I picked this up two months ago because of the strong recommendations here on Prog Archives. I expected this to be a literal "fusion" of jazz (i.e., improvisation on stereotypical instruments like saxophone and, given the artist, trumpet) and rock (i.e., based on electric guitars, including bass guitars). That's not what Kind of Blue is; it's expertly played jazz. While the bassist, drummer, and pianist are given some freedom to improvise, they generally provide a foundation for trumpet and sax solos.

So my expectations about instrumentation got adjusted during my first listen to Kind of Blue. After that I tried to read up on "modal jazz," but I still can't tell you precisely how it differs from traditional jazz. At this point, I just kept spinning it and listening.
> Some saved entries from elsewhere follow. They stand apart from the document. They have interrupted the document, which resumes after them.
Relaxed structures: HgZnTe2

The Zn and Hg atoms of HgZnTe2 were arranged in different patterns on the sites that they share. All patterns used one cell of 12 atoms with 6 of these sites, and the atoms and the lattice relaxed.

HgZnTe2 (P3m1), P3m1 order with 33% unlike pairs, relaxed in PBE (VASP):
{"group": "P3m1", "cell": {"a": 4.537, "c": 22.309}, "sites": [["Hg", "1a", 0, 0, 0.2484], ["Hg", "1a", 0, 0, 0.7586], ["Hg", "1c", "2/3", "1/3", 0.5814], ["Te", "1a", 0, 0, 0.3764], ["Te", "1a", 0, 0, 0.8865], ["Te", "1b", "1/3", "2/3", 0.0433], ["Te", "1b", "1/3", "2/3", 0.5323], ["Te", "1c", "2/3", "1/3", 0.1994], ["Te", "1c", "2/3", "1/3", 0.7089], ["Zn", "1b", "1/3", "2/3", 0.4122], ["Zn", "1b", "1/3", "2/3", 0.9231], ["Zn", "1c", "2/3", "1/3", 0.0796]]}

HgZnTe2 (R3m), relaxed in PBE (VASP):
{"group": "R3m", "cell": {"a": 4.538, "c": 22.284}, "sites": [["Hg", "3a", 0, 0, 0.7582], ["Te", "3a", 0, 0, 0.3755], ["Te", "3a", 0, 0, 0.8863], ["Zn", "3a", 0, 0, 0.2555]]}

HgZnTe2 (P3m1), P3m1 order with 17% unlike pairs, relaxed in PBE (VASP):
{"group": "P3m1", "cell": {"a": 4.535, "c": 22.332}, "sites": [["Hg", "1a", 0, 0, 0.2477], ["Hg", "1b", "1/3", "2/3", 0.4245], ["Hg", "1c", "2/3", "1/3", 0.6017], ["Te", "1a", 0, 0, 0.3752], ["Te", "1a", 0, 0, 0.8861], ["Te", "1b", "1/3", "2/3", 0.0429], ["Te", "1b", "1/3", "2/3", 0.552], ["Te", "1c", "2/3", "1/3", 0.1989], ["Te", "1c", "2/3", "1/3", 0.7296], ["Zn", "1a", 0, 0, 0.7661], ["Zn", "1b", "1/3", "2/3", 0.9229], ["Zn", "1c", "2/3", "1/3", 0.0791]]}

Sometimes, in order to analyze a musical work, I try to distinguish three aspects: the production, the performances, and the compositions. Since so much of Kind of Blue is improvised, it makes less sense to make fine distinctions between the latter two. Still, the blueprint for the five pieces on the album was worked out in advance, and that's got to be a major factor in the quality of the work, no matter how awesome the soloists were.

The performances are very good. My only quibble here is that some of the soloing emphasizes technique over musicality. But that's a minor complaint that could be leveled against most jazz albums, or fusion albums or rock albums. What really impressed me was the restraint shown by the support players - - specifically, what they don't play.

The production is also good. It's hard to believe that Kind of Blue was recorded sixty years ago. When only the drums, bass, and piano are playing, it sounds like I'm right there on the stage. The reverb on the soloing instruments separates them a bit from the backing, which struck me as odd at first. But I'm used to it now.

So, four stars for an excellent album - - an excellent jazz album. Unless I'm missing something, though, this isn't a progressive-rock album. Nonetheless, I'd recommend it, without reservation, to any music fan.